Fraction fields of Ore polynomial rings#

Sage provides support for building the fraction field of any Ore polynomial ring and performing basic operations in it. The fraction field is constructed by the method sage.rings.polynomial.ore_polynomial_ring.OrePolynomialRing.fraction_field() as demonstrated below:

sage: R.<t> = QQ[]
sage: der = R.derivation()
sage: A.<d> = R['d', der]
sage: K = A.fraction_field()
sage: K
Ore Function Field in d over Fraction Field of Univariate Polynomial Ring in t
 over Rational Field twisted by d/dt

The simplest way to build elements in \(K\) is to use the division operator over Ore polynomial rings:

sage: f = 1/d
sage: f
d^(-1)
sage: f.parent() is K
True

REPRESENTATION OF ELEMENTS:

Elements in \(K\) are internally represented by fractions of the form \(s^{-1} t\) with the denominator on the left. Notice that, because of noncommutativity, this is not the same that fractions with denominator on the right. For example, a fraction created by the division operator is usually displayed with a different numerator and/or a different denominator:

sage: g = t / d
sage: g
(d - 1/t)^(-1) * t

The left numerator and right denominator are accessible as follows:

sage: g.left_numerator()
t
sage: g.right_denominator()
d

Similarly the methods OrePolynomial.left_denominator() and OrePolynomial.right_numerator() give access to the Ore polynomials \(s\) and \(t\) in the representation \(s^{-1} t\):

sage: g.left_denominator()
d - 1/t
sage: g.right_numerator()
t

We favored the writing \(s^{-1} t\) because it always exists. On the contrary, the writing \(s t^{-1}\) is only guaranteed when the twisting morphism defining the Ore polynomial ring is bijective. As a consequence, when the latter assumption is not fulfilled (or actually if Sage cannot invert the twisting morphism), computing the left numerator and the right denominator fails:

sage: # needs sage.rings.function_field
sage: sigma = R.hom([t^2])
sage: S.<x> = R['x', sigma]
sage: F = S.fraction_field()
sage: f = F.random_element()
sage: while not f:
....:     f = F.random_element()
sage: f.left_numerator()
Traceback (most recent call last):
...

## Actions to take:
[1] Answer these from the Ore fraction field page above:
(a) Which method constructs the fraction field of an Ore polynomial ring?
(b) What does Sage display for f after f = 1/d?
(c) When is the writing s t^(-1) guaranteed to exist?
[2] Please explain, in one to three sentences, why the Ore fraction field page represents elements as s^(-1) t.
[3] Decide whether each statement agrees with the Ore fraction field page. Answer yes or no for each, and quote the deciding words.
(a) Elements of K are represented internally with the denominator on the right.
(b) Computing the left numerator can fail when Sage cannot invert the twisting morphism.
(c) The element 1/d belongs to a parent other than K.

## Data records:
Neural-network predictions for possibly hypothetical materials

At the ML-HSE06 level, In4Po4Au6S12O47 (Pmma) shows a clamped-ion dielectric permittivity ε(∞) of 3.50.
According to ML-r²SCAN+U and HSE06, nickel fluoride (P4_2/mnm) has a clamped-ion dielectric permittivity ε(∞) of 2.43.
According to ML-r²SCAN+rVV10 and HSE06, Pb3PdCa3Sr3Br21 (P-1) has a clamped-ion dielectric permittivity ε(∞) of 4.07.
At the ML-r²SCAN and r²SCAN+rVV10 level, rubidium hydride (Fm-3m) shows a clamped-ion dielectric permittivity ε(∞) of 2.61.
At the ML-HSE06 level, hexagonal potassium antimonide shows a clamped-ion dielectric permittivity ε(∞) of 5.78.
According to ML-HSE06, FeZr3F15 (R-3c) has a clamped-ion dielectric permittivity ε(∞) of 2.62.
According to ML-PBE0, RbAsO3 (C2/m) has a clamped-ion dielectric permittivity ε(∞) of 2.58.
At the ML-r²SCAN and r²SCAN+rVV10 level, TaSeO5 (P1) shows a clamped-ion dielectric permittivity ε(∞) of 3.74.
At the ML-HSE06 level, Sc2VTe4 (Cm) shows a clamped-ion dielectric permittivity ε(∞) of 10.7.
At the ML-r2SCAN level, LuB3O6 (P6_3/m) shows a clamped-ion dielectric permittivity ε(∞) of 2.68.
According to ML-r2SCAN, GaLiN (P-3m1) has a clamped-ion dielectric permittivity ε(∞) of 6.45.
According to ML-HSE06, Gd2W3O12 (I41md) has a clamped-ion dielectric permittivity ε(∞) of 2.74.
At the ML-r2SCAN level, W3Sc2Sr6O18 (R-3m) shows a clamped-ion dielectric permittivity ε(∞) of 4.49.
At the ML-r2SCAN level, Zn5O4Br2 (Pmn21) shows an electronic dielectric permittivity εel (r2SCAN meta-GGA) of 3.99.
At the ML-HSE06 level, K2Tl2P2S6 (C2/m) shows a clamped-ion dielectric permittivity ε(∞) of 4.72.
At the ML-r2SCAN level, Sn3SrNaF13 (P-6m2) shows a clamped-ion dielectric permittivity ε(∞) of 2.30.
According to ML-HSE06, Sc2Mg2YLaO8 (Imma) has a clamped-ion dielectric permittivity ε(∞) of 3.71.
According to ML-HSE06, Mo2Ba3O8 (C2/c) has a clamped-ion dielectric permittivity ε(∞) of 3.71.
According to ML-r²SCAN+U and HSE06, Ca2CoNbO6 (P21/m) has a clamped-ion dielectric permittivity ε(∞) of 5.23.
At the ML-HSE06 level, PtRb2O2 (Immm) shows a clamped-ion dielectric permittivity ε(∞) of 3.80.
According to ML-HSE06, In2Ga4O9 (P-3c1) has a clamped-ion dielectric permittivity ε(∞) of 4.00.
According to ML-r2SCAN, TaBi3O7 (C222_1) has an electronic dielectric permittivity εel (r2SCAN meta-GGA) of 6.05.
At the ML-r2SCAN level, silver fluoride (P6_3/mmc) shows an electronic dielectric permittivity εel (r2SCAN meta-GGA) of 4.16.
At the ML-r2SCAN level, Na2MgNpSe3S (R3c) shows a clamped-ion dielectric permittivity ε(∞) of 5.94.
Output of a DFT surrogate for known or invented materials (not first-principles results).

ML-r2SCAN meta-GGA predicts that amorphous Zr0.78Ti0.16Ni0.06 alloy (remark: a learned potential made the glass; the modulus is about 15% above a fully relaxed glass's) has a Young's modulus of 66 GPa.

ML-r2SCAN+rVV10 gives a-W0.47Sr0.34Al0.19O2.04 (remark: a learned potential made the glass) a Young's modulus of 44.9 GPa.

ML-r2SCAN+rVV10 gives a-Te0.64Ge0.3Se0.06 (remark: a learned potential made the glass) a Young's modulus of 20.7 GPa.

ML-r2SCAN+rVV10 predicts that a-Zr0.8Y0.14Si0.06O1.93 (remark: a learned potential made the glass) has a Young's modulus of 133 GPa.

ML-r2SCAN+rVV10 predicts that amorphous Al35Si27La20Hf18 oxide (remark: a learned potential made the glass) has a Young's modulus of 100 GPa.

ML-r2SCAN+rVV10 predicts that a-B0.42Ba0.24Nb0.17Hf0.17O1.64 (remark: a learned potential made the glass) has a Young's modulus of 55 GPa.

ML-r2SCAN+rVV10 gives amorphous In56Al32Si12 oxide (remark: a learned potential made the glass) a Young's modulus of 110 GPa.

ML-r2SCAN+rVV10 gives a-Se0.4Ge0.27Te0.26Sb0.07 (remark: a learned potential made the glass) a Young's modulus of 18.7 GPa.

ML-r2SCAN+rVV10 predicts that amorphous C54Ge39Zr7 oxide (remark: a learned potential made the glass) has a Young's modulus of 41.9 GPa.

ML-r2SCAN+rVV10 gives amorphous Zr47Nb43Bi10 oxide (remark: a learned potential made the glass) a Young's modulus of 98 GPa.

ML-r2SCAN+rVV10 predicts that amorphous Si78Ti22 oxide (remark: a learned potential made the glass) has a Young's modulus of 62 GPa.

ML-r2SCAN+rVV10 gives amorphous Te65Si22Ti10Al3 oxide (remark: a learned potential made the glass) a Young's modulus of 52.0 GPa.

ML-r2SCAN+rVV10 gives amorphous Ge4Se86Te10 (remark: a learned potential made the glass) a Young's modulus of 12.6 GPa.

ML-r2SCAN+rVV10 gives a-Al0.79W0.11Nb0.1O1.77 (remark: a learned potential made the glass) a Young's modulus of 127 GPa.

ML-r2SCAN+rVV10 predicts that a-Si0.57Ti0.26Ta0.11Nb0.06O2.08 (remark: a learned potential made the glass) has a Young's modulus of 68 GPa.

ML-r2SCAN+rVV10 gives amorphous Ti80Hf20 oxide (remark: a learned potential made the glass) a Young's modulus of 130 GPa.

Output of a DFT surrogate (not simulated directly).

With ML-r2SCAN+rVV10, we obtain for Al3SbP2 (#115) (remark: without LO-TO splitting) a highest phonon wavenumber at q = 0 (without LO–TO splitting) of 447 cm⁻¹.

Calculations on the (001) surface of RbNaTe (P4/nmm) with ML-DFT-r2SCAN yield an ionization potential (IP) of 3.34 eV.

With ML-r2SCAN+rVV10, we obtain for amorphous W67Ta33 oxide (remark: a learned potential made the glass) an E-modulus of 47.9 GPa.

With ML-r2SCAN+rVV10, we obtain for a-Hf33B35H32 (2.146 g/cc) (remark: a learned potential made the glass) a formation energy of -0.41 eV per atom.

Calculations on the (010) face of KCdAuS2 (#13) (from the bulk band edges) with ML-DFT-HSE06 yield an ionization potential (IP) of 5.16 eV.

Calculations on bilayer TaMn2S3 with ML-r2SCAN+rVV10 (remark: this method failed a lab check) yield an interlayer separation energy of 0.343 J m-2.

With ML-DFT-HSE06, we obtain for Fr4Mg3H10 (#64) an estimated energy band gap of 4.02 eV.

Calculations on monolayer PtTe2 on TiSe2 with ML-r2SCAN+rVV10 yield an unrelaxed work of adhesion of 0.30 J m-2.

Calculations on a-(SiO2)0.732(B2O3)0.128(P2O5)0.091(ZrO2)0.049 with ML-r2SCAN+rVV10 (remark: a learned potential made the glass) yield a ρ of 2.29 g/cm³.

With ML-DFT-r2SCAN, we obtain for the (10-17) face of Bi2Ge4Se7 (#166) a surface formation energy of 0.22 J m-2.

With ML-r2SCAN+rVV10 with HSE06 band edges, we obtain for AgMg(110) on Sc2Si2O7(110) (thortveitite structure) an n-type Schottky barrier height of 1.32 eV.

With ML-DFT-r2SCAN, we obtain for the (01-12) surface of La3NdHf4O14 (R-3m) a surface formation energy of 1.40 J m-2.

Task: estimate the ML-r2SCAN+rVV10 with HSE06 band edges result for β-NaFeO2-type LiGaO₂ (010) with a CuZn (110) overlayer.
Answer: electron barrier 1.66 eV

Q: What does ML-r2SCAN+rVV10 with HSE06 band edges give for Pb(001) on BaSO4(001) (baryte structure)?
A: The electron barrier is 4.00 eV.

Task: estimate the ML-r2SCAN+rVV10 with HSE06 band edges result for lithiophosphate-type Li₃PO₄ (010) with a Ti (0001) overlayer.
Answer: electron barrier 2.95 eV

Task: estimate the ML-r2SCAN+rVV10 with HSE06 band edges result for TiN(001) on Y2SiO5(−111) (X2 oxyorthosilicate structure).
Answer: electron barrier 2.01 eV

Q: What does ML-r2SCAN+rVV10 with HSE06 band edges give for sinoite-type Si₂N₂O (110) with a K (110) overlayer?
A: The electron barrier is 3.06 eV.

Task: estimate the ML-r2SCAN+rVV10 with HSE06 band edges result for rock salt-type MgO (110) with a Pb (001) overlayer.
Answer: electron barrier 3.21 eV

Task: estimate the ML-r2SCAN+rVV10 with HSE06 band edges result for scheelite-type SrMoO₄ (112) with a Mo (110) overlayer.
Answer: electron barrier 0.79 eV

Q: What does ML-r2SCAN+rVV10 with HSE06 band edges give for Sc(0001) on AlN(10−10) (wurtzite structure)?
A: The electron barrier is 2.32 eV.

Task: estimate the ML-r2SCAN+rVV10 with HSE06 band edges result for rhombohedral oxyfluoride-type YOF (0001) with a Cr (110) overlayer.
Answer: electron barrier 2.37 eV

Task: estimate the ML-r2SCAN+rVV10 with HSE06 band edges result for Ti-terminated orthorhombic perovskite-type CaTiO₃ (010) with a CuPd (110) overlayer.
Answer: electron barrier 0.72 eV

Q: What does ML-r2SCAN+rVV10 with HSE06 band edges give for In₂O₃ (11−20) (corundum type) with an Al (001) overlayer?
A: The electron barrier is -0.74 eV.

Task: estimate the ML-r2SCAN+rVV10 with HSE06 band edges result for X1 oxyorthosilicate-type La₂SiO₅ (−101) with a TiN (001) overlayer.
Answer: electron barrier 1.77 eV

## Solutions to the exercise:
[1]
(a) sage.rings.polynomial.ore_polynomial_ring.OrePolynomialRing.fraction_field()
(b) d^(-1)
(c) Only when the twisting morphism defining the Ore polynomial ring is bijective.

[2] The writing s^(-1) t always exists. The alternative writing s t^(-1) is only guaranteed when the twisting morphism defining the Ore polynomial ring is bijective.

[3]
(a) No: "with the denominator on the left"
(b) Yes: "if Sage cannot invert the twisting morphism), computing the left numerator and the right denominator fails"
(c) No: "sage: f.parent() is K" returns "True"